Re: OT - SQL choosing a schema for index tables
by parthodas (Acolyte) on Aug 28, 2015 at 07:16 UTC
    How many fields would be there for multiple values. IF there is only one such column, then you can think of creating a different table and use Foreign Key. If the no of columns are higher, then the situation will become too complex to get a data from different tables.
    Also, you can insert multiple values in a column. Though it is not advisable. So it depends, depending on your situation & requirement how you plan to retrieve/fetch data.
      There are 10 fields that can have multiple values. I did look into storing these in the main table but everywhere I saw "don't do that". You can see how I am currently fetching data in my reply to erix below.
Re: OT - SQL choosing a schema for index tables
by BrowserUk (Patriarch) on Aug 28, 2015 at 14:40 UTC

    This seems like an ideal use for BIT() type fields; assuming none of your multi-value fields can have more than 64 possibilities.

    Then in your program, you define constants for each of the bits in each of the fields:

    use enum qw[ BITMASK:Usage_ cider juicer cooking eating display_and_th +row_away ]; use enum qw[ BITMASK:Flowers_ spring summer autumn winter ]; use enum qw[ BITMASK:Ripe_ spring summer autumn winter ]; use constant Any => -1; ... my $sth = prepare( 'select id from trees where usage = ? and flowers = + ? and ripe = ?;' ); $sth->execute( Usage_cider|Usage_juicer, Flowers_spring|Flowers_summer +, Any );

    With the rise and rise of 'Social' network sites: 'Computers are making people easier to use everyday'
    Examine what is said, not who speaks -- Silence betokens consent -- Love the truth but pardon error.
    "Science is about questioning the status quo. Questioning authority". I knew I was on the right track :)
    In the absence of evidence, opinion is indistinguishable from prejudice.
    I'm with torvalds on this Agile (and TDD) debunked I told'em LLVM was the way to go. But did they listen!

      Of course it is possible --- but now the program is needed to explain those bit-values that are in the database. I count that as a disadvantage.

      Does not sound like a good idea to me. It would be more acceptable when the mapping could be done inside the database (thus documenting these bit-fields). But even then this does look like over-engineering to me. (There are 200 rows, the OP has said).

        It would be more acceptable when the mapping could be done inside the database

        It's pretty trivial to set up secondary table(s) that maps bits to strings. Done right, they could be joined to produce human readable output.

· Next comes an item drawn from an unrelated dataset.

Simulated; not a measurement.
{"formula": "ZrO2", "space_group": "P2_1/c", "property": "point defect", "of": {"defect": "C on O's site", "site": ["O", "4e", 0.0503, 0.7573, 0.0222]}, "method": {"name": "r²SCAN supercell at one k-point, searched from several starting structures in PBEsol, corrected for its size, and set against HSE06's band edges", "program": "VASP 6.6.1, with our DFT code for the band edges and the permittivity, and pydefect 0.10.1 for the correction", "known_error": "Twenty-four acceptors' levels were 0.26 eV from measured ones on average, and mostly too deep; formation energies were 0.5 eV off for Schottky and Frenkel pairs, nearly all in halides, and a like calculation of neutral oxygen vacancies was 0.8 eV off."}, "notes": ["No charge more positive than +4 was calculated, though it may reach one, so a level may be missing, and the formation energy too high. Only the nearest neighbours are listed, so longer bonds may be left out. HSE06 often makes so wide a gap too narrow, by a few tenths of an eV or, in the widest, by over 2 eV, so levels may lie further from one edge or both than is given, and one just inside the true gap may be missed. The edges' error also passes into the formation energies of charged states, and of those with a shallow or localised carrier.", "The remaining notes are on the crystal's structure and ground state.", "The gap in r²SCAN is typically 20 to 30% too narrow, by our tests."], "caution": "Some of these results are doubtful; see the notes after them.", "values": {"host_band_gap_eV": 5.21, "stable_charges": null, "transition_levels": [{"charges": "+4/+3", "above_valence_band_eV": 2.34, "below_conduction_band_eV": 2.87}, {"charges": "+3/+2", "above_valence_band_eV": null, "below_conduction_band_eV": null}, {"charges": "+2/+1", "above_valence_band_eV": null, "below_conduction_band_eV": null}, {"charges": "+1/-1", "above_valence_band_eV": 2.8, "below_conduction_band_eV": 2.41}, {"charges": "-1/-2", "above_valence_band_eV": 2.83, "below_conduction_band_eV": 2.38}], "formation_energy_with_fermi_level_at_valence_band_top_eV": {"+4": -6.2, "+3": -3.86, "+2": null, "+1": 1.65, "0": 4.46, "-1": 7.24, "-2": 10.07}, "formation_energy_with_fermi_level_in_mid_gap_eV": null, "growth_for_these_energies": {"favours_the_defect": "most", "chemical_potentials_from_elements_at_0_K_eV": {"C": 0.0, "O": -4.61}, "in_equilibrium_with": ["elemental C", "solid ZrC from the Materials Project"]}, "unpaired_electrons": {"+4": 0, "+3": 1, "+2": 0, "+1": 1, "-1": 1, "-2": 0}}, "structure": {"cell": {"a": 5.154, "b": 5.226, "c": 5.331, "beta": 99.41}, "sites": [["Zr", "4e", 0.2239, 0.0421, 0.2903], ["O", "4e", 0.0503, 0.7573, 0.0222], ["O", "4e", 0.4311, 0.1671, 0.6554]], "relaxed_in": "r²SCAN", "starting_structure": "a calculated one from the Open Quantum Materials Database"}, "ground_state": {"method": "r²SCAN", "program": "our DFT code", "energy_above_hull_meV_per_atom": 0, "magnetic_order": "none"}, "notes_on_the_results": {"notes": ["Charges from +4 to −2 were calculated, in a supercell of 72 atoms whose images lie 9.6 Å apart. There, at one mean-value k-point, away from Γ, VASP relaxed 28 defect structures with PBEsol, and then, with r²SCAN, the best at each charge that the defect held. A relaxation stops, often at its first step in the second functional, once it is predicted to gain under 4 meV more in the first or 8 meV in the second, and that gain is counted. One that runs out of steps may have up to 50 meV left. The size correction (after Kumagai and Oba) uses a static permittivity of 17 to 23 by axis. Of two sites it is on the one that is lowest at a charge of −2, by 0.94 eV in PBEsol. Its other charges were started only there, and on another site its levels may differ.", "Aligned by the mean electrostatic potential, HSE06's valence-band top lies 0.70 eV below r²SCAN's, and its conduction-band bottom 0.36 eV above r²SCAN's, whose gap is 4.15 eV with the supercell's settings. Unless it is said below, a deep level stays put while those edges move, so its depth changes by that edge's shift.", "The level (+1/−1) takes more than one electron at once, but there the charge 0 lies 0.02 eV higher, so near that a negative U isn't shown.", "At a charge of −2, it has 4 Zr at 2.11 to 2.17 Å and 2 O at 2.65 to 2.69 Å, where O had 4 Zr at 2.15 to 2.27 Å and 2 O at 2.55 to 2.59 Å. At a charge of −1, with one unpaired electron and 54% of the atoms' spin on one C, it has 4 Zr at 2.16 to 2.27 Å and 2 O at 2.68 Å, where O had 4 Zr at 2.15 to 2.27 Å and 2 O at 2.55 to 2.59 Å. At a charge of +1, with one unpaired electron and 70% of the atoms' spin on one C and one O, it has 2 O at 1.41 to 2.65 Å and 2 Zr at 2.17 to 2.22 Å, where O had 4 Zr at 2.15 to 2.27 Å and 2 O at 2.55 to 2.59 Å (of which 2 Zr are now 2.41 to 2.49 Å away), and lies 0.5 Å off the site. At a charge of +3, with one unpaired electron and 49% of the atoms' spin on one C, it has 2 O at 1.36 to 1.40 Å and 1 Zr at 2.22 Å, where O had 4 Zr at 2.15 to 2.27 Å and 2 O at 2.55 to 2.59 Å (of which 3 Zr are now 2.49 to 3.71 Å away and 2 O are now 3.11 to 3.93 Å away), and lies 1.7 Å off the site. At a charge of +4, it has 3 O at 1.42 to 1.51 Å, where O had 4 Zr at 2.15 to 2.27 Å and 2 O at 2.55 to 2.59 Å (of which 4 Zr are now 2.60 to 4.28 Å away and 2 O are now 2.80 to 3.81 Å away), and lies 1.9 Å off the site.", "At a charge of +2 it or the atoms near it can rearrange, but the best such structure that was found misses being stable by 0.28 eV where it comes nearest: it has 1 O at 1.30 Å and 2 Zr at 2.21 to 2.32 Å, where O had 4 Zr at 2.15 to 2.27 Å and 2 O at 2.55 to 2.59 Å (of which 2 Zr are now 3.09 to 3.55 Å away and 2 O are now 2.82 to 3.60 Å away), and lies 1.4 Å off the site.", "The following capture's numbers are only for information, and aren't settled, since the energy of one of its two charges isn't. At a charge of +2 the defect can capture an electron from the conduction-band bottom, which frees 2.74 eV. The atoms then rearrange, by 9.2 amu^½ Å in mass-weighted distance, and give 1.76 eV to phonons, so the emission peaks at 0.98 eV. Of that relaxation, 0.31 eV is the correction for the cell's size, mostly for the ions' polarisation beyond it. The motion and its forces are only those within the cell. An atom moves by 1.5 Å or more, so that distance is too long if a like site lies nearer. By the forces that set off that motion, the phonons' mean energy is 61 meV, and so the Huang–Rhys factor is 29. That makes the band 0.77 eV wide at half its height in the cold, and 0.85 eV at 300 K. The two states' parabolas cross 0.14 eV up, which is the classical barrier to capture without light. Any error in HSE06's gap passes into these energies. This capture is at the level (+2/+1), 2.47 eV above the valence-band top and 2.74 eV below the conduction-band bottom. That isn't among the levels above, since the state at a charge of +2 misses being stable by 0.28 eV where it comes nearest. In that state, it has 1 O at 1.30 Å and 2 Zr at 2.21 to 2.32 Å, where O had 4 Zr at 2.15 to 2.27 Å and 2 O at 2.55 to 2.59 Å (of which 2 Zr are now 3.09 to 3.55 Å away and 2 O are now 2.82 to 3.60 Å away), and lies 1.4 Å off the site.", "The closed shell at a charge of +2 came out unstable beside a stable open one, from whose structure it wasn't started. So a lower form or spin of it may have been missed, and its energy and levels aren't settled. That charge may be the lowest in mid-gap, so the energy there isn't settled.", "These numbers aren't settled, and are only for information. The charges that came out stable are +4, +3, +1, −1 and −2. With the Fermi level at the valence-band top, the formation energy came out at −0.82 eV at a charge of +2. Counted from the valence-band top, the runs put the level (+3/+1) at 2.75 eV. In mid-gap the formation energy came out at 3.95 eV.", "O₂ is taken as no richer than at 1000 K and 1 bar, and all else is at 0 K. With the Fermi level less than 1.55 eV above the valence-band top, or less than 0.17 eV below the conduction-band bottom, its energy is below zero, so it would form until it had pushed the Fermi level back.", "The remaining notes are on the crystal's structure and ground state.", "The crystal's relaxation moved far from the starting structure."]}, "run_times": {"this_property": ["Our DFT code, r²SCAN single point (12 atoms, 72 k-points): 22 s on 4 vCPUs (Intel Xeon).", "Our DFT code, HSE06 single point with band energies (12 atoms, 40 k-points, bands at 3 k-points): 31 s on 16 vCPUs (AMD EPYC).", "Our DFT code, r²SCAN single point with band energies (12 atoms, 126 k-points, bands at 4 k-points): 12 s on 4 vCPUs (Intel Xeon).", "Our DFT code, r²SCAN DFPT Γ-point phonons, permittivity and Born charges with their ground state (12 atoms, 72 k-points, further k-points of its own for the field's response): 23 s on 16 vCPUs (AMD EPYC).", "pydefect, finite-size charge corrections, 32 runs: 2 to 4 s each on 4 vCPUs (AMD EPYC), summing to 86 s.", "Its runs, timed or not, include those on the perfect crystal, and any on an element, but not those behind its hull of competing phases."]}}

        With the rise and rise of 'Social' network sites: 'Computers are making people easier to use everyday'
        Examine what is said, not who speaks -- Silence betokens consent -- Love the truth but pardon error.
        "Science is about questioning the status quo. Questioning authority". I knew I was on the right track :)
        In the absence of evidence, opinion is indistinguishable from prejudice.
        I'm with torvalds on this Agile (and TDD) debunked I told'em LLVM was the way to go. But did they listen!
Re: OT - SQL choosing a schema for index tables
by chacham (Prior) on Aug 28, 2015 at 14:50 UTC

    This is similar to an entity with unknown attributes, to which the usual solution is an Entity-Attribute-Value table, similar to your second option.

    EAVs are feared for their slowness. However, in many cases, it is simply not true, as they perform quite well. Further, in fancier RDBMSs, the table can be partitioned, which works well.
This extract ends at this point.